INSTRUCTIONS TO FOLLOW: Output everything in the listing exactly, with no line missing.

SUPPLIED DATA:
━━━━━━━━━━
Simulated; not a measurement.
{"series": "Adsorption of the hydrides of group 15 on amorphous SiO₂ with 4.1 Si–CH₃ per nm²", "what_changes": "the element", "about": "These values are gathered from the members' own records, and the series may have further members that aren't given here. A pair of members is compared in the methods that have both. The methods disagree on it if two put it in opposite orders, each by more than any stated margin, and it's otherwise too close to tell if one is within that margin. Signs are counted likewise. A percentage is null where the mean size is within the margin. Agreement between methods doesn't show that they're right.", "quantities": [{"quantity": "adsorption energy, in eV", "methods_and_checks": ["Plane-wave PAW DFT, with one adsorbate in a periodic slab's cell. A learned potential proposed the poses, r²SCAN+rVV10 relaxed the best, and the other functionals took its lowest structure, which they relaxed again on metals and left as it was elsewhere, so another form may be lower in them. Each value is for the lowest structure found in which the adsorbate stays whole, counted from the clean slab and the free adsorbate, and is negative for binding. A member that reacted in every start has no such value, and is missing. Reactions weren't searched for and no barrier was calculated, so a member with no remark on a lower product may be only metastable too. Members can also differ in their cell, as each one's coverage shows, and unlike surfaces in their slab's thickness and in how fully they're ended."], "members": [{"member": "NH3", "note": "0.7 per nm²; hydrogen-bonded, reaching below the outermost atoms; its class is unchecked against measurements", "r²SCAN+rVV10": -0.37, "rev-vdW-DF2": -0.36, "RPBE-D3": -0.37, "HSE06-D3": -0.4, "ωB97M-V": -0.38}, {"member": "PH3", "note": "0.7 per nm²; no bond to the surface, reaching below the outermost atoms; its class is unchecked against measurements", "r²SCAN+rVV10": -0.3, "rev-vdW-DF2": -0.31, "RPBE-D3": -0.32, "HSE06-D3": -0.4, "ωB97M-V": -0.34}, {"member": "AsH3", "note": "0.7 per nm²; no bond to the surface, reaching below the outermost atoms; its class is unchecked against measurements", "r²SCAN+rVV10": -0.3, "rev-vdW-DF2": -0.29, "RPBE-D3": -0.33, "HSE06-D3": -0.42, "ωB97M-V": -0.33}], "agreement": {"margin": 0.05, "all methods": {"on_each_member's_sign": {"agree": 3, "disagree": 0}, "on_each_pair's_order": {"agree": 0, "disagree": 0, "too_close_to_tell": 3}}, "rev-vdW-DF2 against r²SCAN+rVV10": {"on_each_member's_sign": {"agree": 3, "disagree": 0}, "on_each_pair's_order": {"agree": 1, "disagree": 0, "too_close_to_tell": 2}, "mean_difference": 0.00333, "mean_absolute_difference_as_percent_of_the_mean_size": 3.1, "mean_absolute_difference_in_changes_between_members_as_percent_of_their_mean_size": null}, "RPBE-D3 against r²SCAN+rVV10": {"on_each_member's_sign": {"agree": 3, "disagree": 0}, "on_each_pair's_order": {"agree": 0, "disagree": 0, "too_close_to_tell": 3}, "mean_difference": -0.0167, "mean_absolute_difference_as_percent_of_the_mean_size": 5.2, "mean_absolute_difference_in_changes_between_members_as_percent_of_their_mean_size": null}, "HSE06-D3 against r²SCAN+rVV10": {"on_each_member's_sign": {"agree": 3, "disagree": 0}, "on_each_pair's_order": {"agree": 0, "disagree": 0, "too_close_to_tell": 3}, "mean_difference": -0.0833, "mean_absolute_difference_as_percent_of_the_mean_size": 25.8, "mean_absolute_difference_in_changes_between_members_as_percent_of_their_mean_size": null}, "ωB97M-V against r²SCAN+rVV10": {"on_each_member's_sign": {"agree": 3, "disagree": 0}, "on_each_pair's_order": {"agree": 0, "disagree": 0, "too_close_to_tell": 3}, "mean_difference": -0.0267, "mean_absolute_difference_as_percent_of_the_mean_size": 8.2, "mean_absolute_difference_in_changes_between_members_as_percent_of_their_mean_size": null}}}]}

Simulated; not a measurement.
{"formula": "CuTaF6", "space_group": "I4/m", "property": "band gap", "method": {"name": "HSE06, without phonons or spin–orbit coupling, but for the values that name the coupling", "program": "dft", "known_error": "In our tests on nine compounds of Cu with an early transition metal, HSE06 was usually too wide, by 0.3 eV on average, and in two such oxides of Ag it was within 0.25."}, "notes": ["The change that spin–orbit coupling makes to the gap is from HSE06 made self-consistent with it.", "Coordinates of k are in the reciprocal axes of the conventional cell."], "values": {"band_gap_eV": 2.87, "gap_type": "direct", "valence_top_at": "zone-boundary point k = (0.5, 0, 0.5)", "conduction_bottom_at": "zone-boundary point k = (0.5, 0, 0.5)", "least_direct_gap_eV": 2.87, "band_gap_with_spin_orbit_eV": 2.7, "least_direct_gap_with_spin_orbit_eV": 2.7}, "structure": {"cell": {"a": 5.615, "c": 8.192}, "sites": [["Cu", "2a", 0, 0, 0], ["Ta", "2b", 0, 0, 0.5], ["F", "4e", 0, 0, 0.2666], ["F", "8h", 0.2072, 0.3252, 0]], "relaxed_in": "r²SCAN", "starting_structure": "a calculated one, made by putting other elements into a structure from the Materials Project or the Crystallography Open Database and relaxing it with the learned potential PET-OMat"}, "ground_state": {"method": "r²SCAN", "program": "dft", "energy_above_hull_meV_per_atom": 67, "band_gap_eV": 1.33, "band_gap_with_spin_orbit_eV": 1.17, "magnetic_order": "none"}, "notes_on_the_results": {"notes": ["The remaining notes are on the crystal's structure and ground state.", "The crystal's relaxation began in space group C2/m with 8 atoms in the primitive cell, and ended within 0.03 Å of the higher symmetry of space group I4/m."]}, "run_times": {"this_property": ["HSE06 single point with band energies, 2 runs (8 atoms): 7 s (3×3×3 k-mesh, bands at 2 k-points) and 15 s (5×5×5 k-mesh, bands at 9 k-points) on 16 vCPUs (AMD EPYC).", "HSE06+SOC single point with band energies (8 atoms, 3×3×3 k-mesh, bands at 2 k-points): 29 s on 16 vCPUs (AMD EPYC).", "Together these used 14 vCPU-minutes."]}}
━━━━━━━━━━
TASK ANSWER:
Simulated; not a measurement.
{"series": "Adsorption of the hydrides of group 15 on amorphous SiO₂ with 4.1 Si–CH₃ per nm²", "what_changes": "the element", "about": "These values are gathered from the members' own records, and the series may have further members that aren't given here. A pair of members is compared in the methods that have both. The methods disagree on it if two put it in opposite orders, each by more than any stated margin, and it's otherwise too close to tell if one is within that margin. Signs are counted likewise. A percentage is null where the mean size is within the margin. Agreement between methods doesn't show that they're right.", "quantities": [{"quantity": "adsorption energy, in eV", "methods_and_checks": ["Plane-wave PAW DFT, with one adsorbate in a periodic slab's cell. A learned potential proposed the poses, r²SCAN+rVV10 relaxed the best, and the other functionals took its lowest structure, which they relaxed again on metals and left as it was elsewhere, so another form may be lower in them. Each value is for the lowest structure found in which the adsorbate stays whole, counted from the clean slab and the free adsorbate, and is negative for binding. A member that reacted in every start has no such value, and is missing. Reactions weren't searched for and no barrier was calculated, so a member with no remark on a lower product may be only metastable too. Members can also differ in their cell, as each one's coverage shows, and unlike surfaces in their slab's thickness and in how fully they're ended."], "members": [{"member": "NH3", "note": "0.7 per nm²; hydrogen-bonded, reaching below the outermost atoms; its class is unchecked against measurements", "r²SCAN+rVV10": -0.37, "rev-vdW-DF2": -0.36, "RPBE-D3": -0.37, "HSE06-D3": -0.4, "ωB97M-V": -0.38}, {"member": "PH3", "note": "0.7 per nm²; no bond to the surface, reaching below the outermost atoms; its class is unchecked against measurements", "r²SCAN+rVV10": -0.3, "rev-vdW-DF2": -0.31, "RPBE-D3": -0.32, "HSE06-D3": -0.4, "ωB97M-V": -0.34}, {"member": "AsH3", "note": "0.7 per nm²; no bond to the surface, reaching below the outermost atoms; its class is unchecked against measurements", "r²SCAN+rVV10": -0.3, "rev-vdW-DF2": -0.29, "RPBE-D3": -0.33, "HSE06-D3": -0.42, "ωB97M-V": -0.33}], "agreement": {"margin": 0.05, "all methods": {"on_each_member's_sign": {"agree": 3, "disagree": 0}, "on_each_pair's_order": {"agree": 0, "disagree": 0, "too_close_to_tell": 3}}, "rev-vdW-DF2 against r²SCAN+rVV10": {"on_each_member's_sign": {"agree": 3, "disagree": 0}, "on_each_pair's_order": {"agree": 1, "disagree": 0, "too_close_to_tell": 2}, "mean_difference": 0.00333, "mean_absolute_difference_as_percent_of_the_mean_size": 3.1, "mean_absolute_difference_in_changes_between_members_as_percent_of_their_mean_size": null}, "RPBE-D3 against r²SCAN+rVV10": {"on_each_member's_sign": {"agree": 3, "disagree": 0}, "on_each_pair's_order": {"agree": 0, "disagree": 0, "too_close_to_tell": 3}, "mean_difference": -0.0167, "mean_absolute_difference_as_percent_of_the_mean_size": 5.2, "mean_absolute_difference_in_changes_between_members_as_percent_of_their_mean_size": null}, "HSE06-D3 against r²SCAN+rVV10": {"on_each_member's_sign": {"agree": 3, "disagree": 0}, "on_each_pair's_order": {"agree": 0, "disagree": 0, "too_close_to_tell": 3}, "mean_difference": -0.0833, "mean_absolute_difference_as_percent_of_the_mean_size": 25.8, "mean_absolute_difference_in_changes_between_members_as_percent_of_their_mean_size": null}, "ωB97M-V against r²SCAN+rVV10": {"on_each_member's_sign": {"agree": 3, "disagree": 0}, "on_each_pair's_order": {"agree": 0, "disagree": 0, "too_close_to_tell": 3}, "mean_difference": -0.0267, "mean_absolute_difference_as_percent_of_the_mean_size": 8.2, "mean_absolute_difference_in_changes_between_members_as_percent_of_their_mean_size": null}}}]}

Simulated; not a measurement.
{"formula": "CuTaF6", "space_group": "I4/m", "property": "band gap", "method": {"name": "HSE06, without phonons or spin–orbit coupling, but for the values that name the coupling", "program": "dft", "known_error": "In our tests on nine compounds of Cu with an early transition metal, HSE06 was usually too wide, by 0.3 eV on average, and in two such oxides of Ag it was within 0.25."}, "notes": ["The change that spin–orbit coupling makes to the gap is from HSE06 made self-consistent with it.", "Coordinates of k are in the reciprocal axes of the conventional cell."], "values": {"band_gap_eV": 2.87, "gap_type": "direct", "valence_top_at": "zone-boundary point k = (0.5, 0, 0.5)", "conduction_bottom_at": "zone-boundary point k = (0.5, 0, 0.5)", "least_direct_gap_eV": 2.87, "band_gap_with_spin_orbit_eV": 2.7, "least_direct_gap_with_spin_orbit_eV": 2.7}, "structure": {"cell": {"a": 5.615, "c": 8.192}, "sites": [["Cu", "2a", 0, 0, 0], ["Ta", "2b", 0, 0, 0.5], ["F", "4e", 0, 0, 0.2666], ["F", "8h", 0.2072, 0.3252, 0]], "relaxed_in": "r²SCAN", "starting_structure": "a calculated one, made by putting other elements into a structure from the Materials Project or the Crystallography Open Database and relaxing it with the learned potential PET-OMat"}, "ground_state": {"method": "r²SCAN", "program": "dft", "energy_above_hull_meV_per_atom": 67, "band_gap_eV": 1.33, "band_gap_with_spin_orbit_eV": 1.17, "magnetic_order": "none"}, "notes_on_the_results": {"notes": ["The remaining notes are on the crystal's structure and ground state.", "The crystal's relaxation began in space group C2/m with 8 atoms in the primitive cell, and ended within 0.03 Å of the higher symmetry of space group I4/m."]}, "run_times": {"this_property": ["HSE06 single point with band energies, 2 runs (8 atoms): 7 s (3×3×3 k-mesh, bands at 2 k-points) and 15 s (5×5×5 k-mesh, bands at 9 k-points) on 16 vCPUs (AMD EPYC).", "HSE06+SOC single point with band energies (8 atoms, 3×3×3 k-mesh, bands at 2 k-points): 29 s on 16 vCPUs (AMD EPYC).", "Together these used 14 vCPU-minutes."]}}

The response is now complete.